Why does the break statement not work while scraping reviews with Selenium and BeautifulSoup in Python?

Question:

I am scraping reviews with Selenium and BeautifulSoup in Python but the break statement does not work so that the while loop continues even after arriving at the last review page of a product. From what I understand it should work as there is no "next page" button on the last review page anymore. Can someone explain why break is not working?

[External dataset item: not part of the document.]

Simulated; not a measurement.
{"formula": "ZnGa2TeSe3", "space_group": "P1", "property": "Seebeck coefficient against doping and temperature", "of": {"carriers": "holes"}, "method": {"name": "Boltzmann equation at a constant relaxation time, on HSE06's bands with spin–orbit coupling, as our own script fitted them to its levels and r²SCAN's", "program": "The DFT code and BoltzTraP2 26.3.1", "known_error": "In our only tests with gaps over 1 eV in r²SCAN, on three oxides and TiCoSb, whose gaps reach 2.2 eV, it fell short of all 14 measured coefficients, typically by a third."}, "notes": ["BoltzTraP2 interpolated the bands from 642 k-points that symmetry leaves distinct, and misses further points near the edges by about 1 meV.", "Each mass is that of one parabolic band with as many holes and the same conductivity or Seebeck coefficient.", "The values without an axis are for grains of all orientations side by side. In so low a symmetry the axes are the conductivity's principal ones, which are found anew at each doping and temperature.", "While one sign of carrier conducts, the coefficient depends on how the relaxation time changes with energy, and not on its length. The second set of values has scattering in proportion to the density of states, which in doped crystals missed measurements by more, nearly always falling short, and sometimes had the wrong sign.", "Doping only moves the Fermi level in the static crystal's bands, which is crude at 10²¹ per cm³. Phonon drag and polarons are left out, and whether the crystal can be so doped or so heated isn't calculated.", "The remaining notes are on the crystal's structure and ground state.", "The gap in r²SCAN+rVV10 is typically 20 to 30% too narrow, by our tests.", "With spin–orbit coupling a gap in r²SCAN+rVV10 is usually too narrow, so it needn't be nearer the real one than the gap without."], "values": {"net_doping_per_cm3": [1e+18, 1e+19, 1e+20, 1e+21], "seebeck_coefficient_microvolt_per_K": {"300 K": [425, 238, 100, 48], "600 K": [554, 360, 189, 88], "900 K": [639, 442, 258, 120]}, "seebeck_coefficient_with_scattering_by_density_of_states_microvolt_per_K": {"300 K": [338, 156, 37, 11], "600 K": [453, 259, 93, 20], "900 K": [527, 330, 149, 35]}, "seebeck_coefficient_by_axis_microvolt_per_K": {"best conducting": {"300 K": [424, 236, 96, 42], "600 K": [546, 351, 179, 79], "900 K": [626, 429, 244, 108]}, "second": {"300 K": [433, 248, 115, 58], "600 K": [582, 387, 217, 104], "900 K": [673, 476, 290, 140]}, "third": {"300 K": [420, 236, 112, 57], "600 K": [573, 379, 213, 103], "900 K": [668, 471, 287, 139]}}, "conductivity_over_relaxation_time_1e18_per_ohm_m_s": {"300 K": [0.067, 0.64, 5.0, 32], "600 K": [0.05, 0.49, 4.4, 31], "900 K": [0.04, 0.4, 3.8, 29]}, "conductivity_over_relaxation_time_by_axis_1e18_per_ohm_m_s": {"best conducting": {"300 K": [0.15, 1.5, 11, 61], "600 K": [0.11, 1.1, 9.5, 58], "900 K": [0.086, 0.85, 7.8, 54]}, "second": {"300 K": [0.026, 0.26, 2.2, 21], "600 K": [0.023, 0.23, 2.2, 21], "900 K": [0.021, 0.21, 2.1, 20]}, "third": {"300 K": [0.02, 0.19, 1.5, 14], "600 K": [0.016, 0.16, 1.5, 14], "900 K": [0.014, 0.14, 1.4, 13]}}, "fermi_level_below_the_valence_band_top_eV": {"300 K": [-0.06, 0.01, 0.11, 0.31], "600 K": [-0.19, -0.07, 0.07, 0.3], "900 K": [-0.36, -0.18, 0.01, 0.27]}, "conductivity_mass_in_electron_masses": {"300 K": [0.42, 0.44, 0.56, 0.88], "600 K": [0.56, 0.57, 0.64, 0.91], "900 K": [0.7, 0.7, 0.75, 0.98]}, "seebeck_mass_in_electron_masses": {"300 K": [0.59, 0.61, 0.78, 1.6], "600 K": [0.8, 0.82, 0.94, 1.5], "900 K": [1.0, 1.0, 1.1, 1.5]}, "highest_power_factor_over_relaxation_time_1e10_W_per_m_K2_s": {"300 K": 7.4, "600 K": 24, "900 K": 41}, "doping_at_that_power_factor_per_cm3": {"300 K": 1e+21, "600 K": 1e+21, "900 K": 9e+20}, "seebeck_coefficient_at_that_power_factor_microvolt_per_K": {"300 K": 48, "600 K": 88, "900 K": 124}, "with_a_coefficient_of_at_least_100_microvolt_per_K": {"highest_power_factor_over_relaxation_time_1e10_W_per_m_K2_s": {"300 K": 5.0, "600 K": 23}, "doping_at_that_power_factor_per_cm3": {"300 K": 1e+20, "600 K": 7e+20}, "seebeck_coefficient_at_that_power_factor_microvolt_per_K": {"300 K": 100, "600 K": 100}}, "gap_of_these_bands_eV": 2.07}, "structure": {"cell": {"a": 5.637, "b": 5.667, "c": 6.764, "alpha": 113.46, "beta": 113.7, "gamma": 91.03}, "sites": [["Zn", "1a", 0, 0, 0], ["Ga", "1a", 0.5183, 0.486, 0.0026], ["Ga", "1a", 0.7764, 0.2599, 0.5149], ["Te", "1a", 0.3804, 0.8599, 0.284], ["Se", "1a", 0.1441, 0.1124, 0.7433], ["Se", "1a", 0.6214, 0.6186, 0.7418], ["Se", "1a", 0.9036, 0.3896, 0.2647]], "relaxed_in": "r²SCAN+rVV10", "starting_structure": "a calculated one from the Open Quantum Materials Database"}, "ground_state": {"method": "r²SCAN+rVV10", "program": "dft", "energy_above_hull_meV_per_atom": 13, "magnetic_order": "none"}, "notes_on_the_results": {"notes": ["The bands are r²SCAN's, corrected by a fit to HSE06's own levels at 45 k-points. Near the edges the fit misses a point that is left out of it by about 2 meV, on average.", "The bands have a gap of 2.07 eV, against a gap of 1.66 eV in r²SCAN with spin–orbit coupling.", "Within 0.3 eV of their top, the valence bands have maxima at Γ (one valley) and at Γ (one valley, 0.23 eV lower).", "The highest power factor is sought among the dopings of 10¹⁷ to 10²¹ per cm³ that give the coefficient the carriers' own sign, and leave the Fermi level within 0.5 eV of the gap. At 300 and 600 K it is still rising at one of those limits. At 300 and 600 K its coefficient is under 100 μV/K in size, so the carriers' own conduction of heat would leave a poor thermoelectric."]}, "run_times": {"this_property": ["r²SCAN single point (7 atoms, 4×4×4 k-mesh): 12 s on 4 vCPUs (AMD EPYC).", "r²SCAN single point (7 atoms, 294 k-points): 17 s on 16 vCPUs (AMD EPYC).", "r²SCAN single point with band energies (7 atoms, 4×4×4 k-mesh, bands at 202 k-points): 16 s on 16 vCPUs (AMD EPYC).", "r²SCAN single point with band energies (7 atoms, 4×4×4 k-mesh, bands at 14 k-points): 15 s on 4 vCPUs (AMD EPYC).", "r²SCAN+SOC single point with band energies, 9 runs (7 atoms, 4×4×4 k-mesh): from 19 s to 87 s (both of those: bands at 127 k-points) on 16 vCPUs, summing to 5.6 min.", "Gaussian-process model of a hybrid's correction to the bands, 3 runs: 2 to 4 s each on 4 vCPUs (AMD EPYC), summing to 8 s.", "HSE06+SOC single point with band energies, 2 runs (7 atoms, 3×3×3 k-mesh, light settings): 64 s (bands at 18 k-points) and 3.5 min (bands at 13 k-points) on 16 vCPUs.", "BoltzTraP2, band interpolation and Boltzmann transport (7 atoms, 14 bands, 642 irreducible k-points): 20 s on 4 vCPUs (AMD EPYC).", "BoltzTraP2, band interpolation and search for valleys (7 atoms, 14 bands, 642 irreducible k-points): 13 s on 4 vCPUs (AMD EPYC).", "Together these used 2.9 vCPU-hours."]}}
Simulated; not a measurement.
{"formula": "Tl3V2Br9", "space_group": "P6_3/mmc", "property": "orbital make-up of the electronic states", "method": {"name": "r²SCAN+U+rVV10 (U = 1 eV on V), with Löwdin's projections of the states", "program": "our DFT code", "known_error": "In our tests on eleven compounds of Cr to Ni, VASP's U, which acts on other orbitals than our DFT code's, gave the d states 1 to 9 points more of the valence edge, in one made the lowest empty state another band's, and moved the d states' centre up by up to 0.4 eV and the anion's p down by up to 0.6 in the five where those were compared, while another choice of orbitals often changes a share by 10 to 60% of itself."}, "notes": ["Our DFT code projects the states on free atoms' orbitals, made orthogonal by Löwdin's method, and our own script averages over energy, so counts and shares are approximate.", "A shell's centre is the mean energy of the middle 80% of its filled states, over all its element's atoms, and its marks are the means around their 10% and 90% points. Its count includes its share of the bonds, so a formally empty shell has one too.", "Energies are from the valence-band top, and states are counted down to −17 eV. A shell may have gaps between its marks, so its centre is a mean and needn't be a level. Weight in a distant band can pull a mark far out, and the centre too.", "The U lowers the filled states of the shell that it acts on and raises the empty ones, so these figures depend on its size.", "The shares of the highest filled and the lowest empty state are means over any states that are degenerate with them. Those within 0.3 eV can differ, since a flatter band nearby can outweigh that state.", "The rest of the states lies in shells that aren't named, such as most elements' outer s, or in no orbital, as between the atoms. Most metals' empty p shells aren't projected on, so their neighbours' counts and shares take in part of that weight.", "These states are calculated without spin–orbit coupling, which would split Br 4p and Tl 6p.", "The remaining notes are on the crystal's structure and ground state.", "In our tests on five chlorides and bromides, the gap in r²SCAN with a U was up to 1.5 eV too narrow.", "r²SCAN+U+rVV10 can choose the wrong magnetic order, or give one to a crystal that really has none."], "caution": "The crystal's structure or ground state is in some doubt; see the notes after the results.", "structure": {"cell": {"a": 7.245, "c": 18.184}, "sites": [["Tl", "2b", 0, 0, 0.25], ["Tl", "4f", "1/3", "2/3", 0.0613], ["V", "4f", "1/3", "2/3", 0.6582], ["Br", "6h", 0.505, 0.01, 0.25], ["Br", "12k", 0.1676, 0.3352, 0.5859]], "relaxed_in": "r²SCAN+U+rVV10 (U = 1 eV on V)", "starting_structure": "a guess, made by putting other elements into another crystal's structure, and relaxing or resizing it with learned potentials"}, "values": {"filled_shells": {"Tl 6s": {"electrons_per_atom": 2.0, "centre_eV": -3.87, "lower_mark_eV": -4.9, "upper_mark_eV": -1.3}, "Tl 6p": {"electrons_per_atom": 0.8, "centre_eV": null, "lower_mark_eV": null, "upper_mark_eV": -1.0}, "V 3d": {"electrons_per_atom": 3.5, "centre_eV": -1.83, "lower_mark_eV": -4.2, "upper_mark_eV": -0.2}, "Br 4p": {"electrons_per_atom": 5.4, "centre_eV": -2.14, "lower_mark_eV": -3.9, "upper_mark_eV": -0.8}}, "shares_within_0.3_eV_of_the_valence_band_top_percent": {"V 3d": 55, "Br 4p": 41, "Tl 6p": 2, "Tl 6s": 2, "the rest": 1}, "shares_within_0.3_eV_of_the_conduction_band_bottom_percent": {"V 3d": 78, "Br 4p": 19, "Tl 6p": 2, "the rest": 1}, "shares_of_the_highest_filled_state_percent": {"V 3d": 56, "Br 4p": 41, "Tl 6s": 2, "Tl 6p": 1, "the rest": 1}, "shares_of_the_lowest_empty_state_percent": {"V 3d": 78, "Br 4p": 18, "Tl 6p": 1, "Tl 6s": 1, "the rest": 2}}, "ground_state": {"method": "r²SCAN+U+rVV10", "program": "our DFT code", "energy_above_hull_meV_per_atom": 0, "magnetic_order": "antiferromagnetic"}, "notes_on_the_results": {"notes": ["Part of Tl 6p lies far down, among the s bands, which pull its lower mark down to −14.5 eV, and can pull its centre too, which comes out at −4.55 eV, so neither is given as a value.", "The remaining notes are on the crystal's structure and ground state.", "The electrons with a U may settle in several states, and this is the lowest that a search found in this cell."]}, "run_times": {"this_property": ["Our DFT code, r²SCAN+U+rVV10 single point with density of states (28 atoms, 48 k-points, 243-point k-mesh for the density of states, spin-polarised): 3.5 min on 16 vCPUs (Intel Xeon)."]}}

from selenium import webdriver
from selenium.webdriver.common.by import By
from selenium.webdriver.support.ui import WebDriverWait
from selenium.webdriver.support import expected_conditions as EC
import time
import pandas as pd
from bs4 import BeautifulSoup

driver = webdriver.Chrome()

reviewlist= []

ASINs = ['B09SXL3HPG', 'B07TP8LLQZ']
for a in range(len(ASINs)):
    url = 'https://www.amazon.de/dp/' + str(ASINs[a])
    driver.get(url)

    #Accept cookies (only if you need it)
    if a == 0:
        accept_cookies = WebDriverWait(driver, 5).until(EC.presence_of_element_located((By.CSS_SELECTOR, "input[id='sp-cc-accept']"))).click()

    #Go to all reviews
    WebDriverWait(driver, 10).until(
        EC.element_to_be_clickable((By.CSS_SELECTOR, "a[data-hook='see-all-reviews-link-foot']"))).click()

    while True:
        soup = BeautifulSoup(driver.page_source, 'html.parser')
        reviews = soup.find_all('div', {'data-hook': 'review'})
        for item in reviews:
            review = {
                'date': item.find('span', {'data-hook': 'review-date'}).text.strip(),
                'body': item.find('span', {'data-hook': 'review-body'}).text.strip(),
                }
            reviewlist.append(review)

        try:
            next_page_button = WebDriverWait(driver, 10).until(EC.presence_of_element_located((By.CSS_SELECTOR, '.a-pagination .a-last'))).click()
            print('click')
            time.sleep(1)
        except Exception as ex:
            print(ex,"!!!!!!!")
            break
Asked By: Mina

||

Answers:

From what I understand it should work as there is no "next page" button on the last review page anymore.

Except there is, even though its disabled:

next page

So, the while probably ends up clicking it endlessly to no effect. I would suggest using as selector .a-pagination .a-last:not(.a-disabled) instead of just .a-pagination .a-last.

Answered By: Driftr95